Questions on the material:
1. For each statement about the passage on the heterogeneous communication system, say whether it agrees with the passage. Answer yes or no and quote the words of the passage that decide it. (a) The WiMAX communication system includes a home subscriber server. (b) The LTE communication system includes a mobile switching center. (c) FIG. 4B is a continuation of FIG. 4A.
2. The passage on the heterogeneous communication system lists the components of the WiMAX communication system. Name every one of them along with its reference number.

FIG. 3 illustrates a block diagram of a heterogeneous communication system for providing a CS service in accordance with an embodiment of the present invention; and

FIG. 4A and FIG. 4B, which is a continuation of FIG. 4A, are a detailed flowchart illustrating a handover method in a heterogeneous communication system in accordance with an embodiment of the present invention.

DETAILED DESCRIPTION OF THE EMBODIMENTS

Hereinafter, embodiments of the present invention will be described in detail with the accompanying drawings, which forms a part thereof.
FIG. 3 illustrates a block diagram of a heterogeneous communication system for providing a CS service in accordance with an embodiment of the present invention. The heterogeneous communication system includes a WiMAX communication system, an LTR communication system and a generic access network controller (GANC) 313. The WiMAX communication system includes a base station (BS) 303, an abstract syntax notation (ASN) 305, a mobile switching center (MSC) 315, and a home subscriber server (HSS) 317.
The LTE communication system includes an eNodeB 307, a mobility management entity (MME) 309, and a gateway (GW) 311. Communication may be performed between the BS 303 and a user equipment (UE) 301 through a WiMAX access network 320, or communication may be performed between the eNodeB 307 and the UE 301 through an LTE access network 330.

Supplied entries:

Properties predicted by machine learning for known or invented materials (not simulated directly):

| compound | symmetry | theory | result |
|---|---|---|---|
| BeS | P2/m | ML-r²SCAN | electronic permittivity by r2SCAN 4.77 |
| RbMoReO7 | Cmc21 | ML-r2SCAN+U and HSE06 | electronic permittivity 3.45 |
| Sc2S3 | Fddd | ML-r²SCAN | electronic permittivity by r2SCAN 6.97 |
| ZnBe2Te3 | R3m, rhombohedral | ML-r²SCAN | electronic permittivity by r2SCAN 7.14 |
| orthorhombic AgGaSe2 | - | ML-r²SCAN | electronic permittivity 7.59 |
| MgSe | Cmmm | ML-r2SCAN+U and PBEsol+U | electronic permittivity 5.83 |
| Ga2S3 | Cmc2_1, orthorhombic | ML-HSE | electronic permittivity 5.31 |
| FeGaSb2O8 | P-1, triclinic | ML-HSE06, on the structure from r2SCAN+U | electronic permittivity 4.32 |
| SrMgZrGeN4 | P-3 | ML-r²SCAN | electronic permittivity by r2SCAN 5.82 |
| Fr2Rb4Zn3Cl12 | I4/mmm, tetragonal | ML-HSE | electronic permittivity 2.64 |
| LiYO2 | C2/c | ML-HSE | electronic permittivity 3.37 |
| LiCaYMgS4 | P2/m, monoclinic | ML-r²SCAN | electronic permittivity by r2SCAN 5.10 |
| Cs3RbSn2H4F12 | Pc, monoclinic | ML-r²SCAN | electronic permittivity 2.21 |
| CaAl2HfN4 | I-42m | ML-r²SCAN | electronic permittivity by r2SCAN 5.22 |
| Ca2CsGaF8 | Cmmm, orthorhombic | ML-HSE | electronic permittivity 2.01 |
| FrRbNi3S4 | R-3, rhombohedral | ML-r²SCAN | electronic permittivity by r2SCAN 6.64 |
| Ba2Ni(BO3)2 | P-6m2, hexagonal | ML-r2SCAN+U and HSE06 | electronic permittivity 3.27 |
| Zn4MoO7 | P-62m, hexagonal | ML-r²SCAN | electronic permittivity 4.94 |
| SmRhSeO6 | Pbam | ML-r²SCAN | electronic permittivity 5.48 |
| Ca2Sr(BO3)2 | I-4m2, tetragonal | ML-r²SCAN | electronic permittivity 2.95 |
| Ca27Po2S25 | Immm, orthorhombic | ML-HSE | electronic permittivity 4.74 |
| Sr2In2O5 | C2/m | ML-r²SCAN | electronic permittivity 3.94 |
| YAlTe3 | Ama2, orthorhombic | ML-HSE | electronic permittivity 6.42 |
| AgPb4O4Cl | P4/n, tetragonal | ML-r2SCAN and r2SCAN+rVV10 | electronic permittivity 5.26 |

Answers for the tasks:
1.
(a) Yes: "The WiMAX communication system includes a base station (BS) 303, an abstract syntax notation (ASN) 305, a mobile switching center (MSC) 315, and a home subscriber server (HSS) 317."
(b) No: "The LTE communication system includes an eNodeB 307, a mobility management entity (MME) 309, and a gateway (GW) 311."
(c) Yes: "FIG. 4A and FIG. 4B, which is a continuation of FIG. 4A"

2.
- base station (BS) 303
- abstract syntax notation (ASN) 305
- mobile switching center (MSC) 315
- home subscriber server (HSS) 317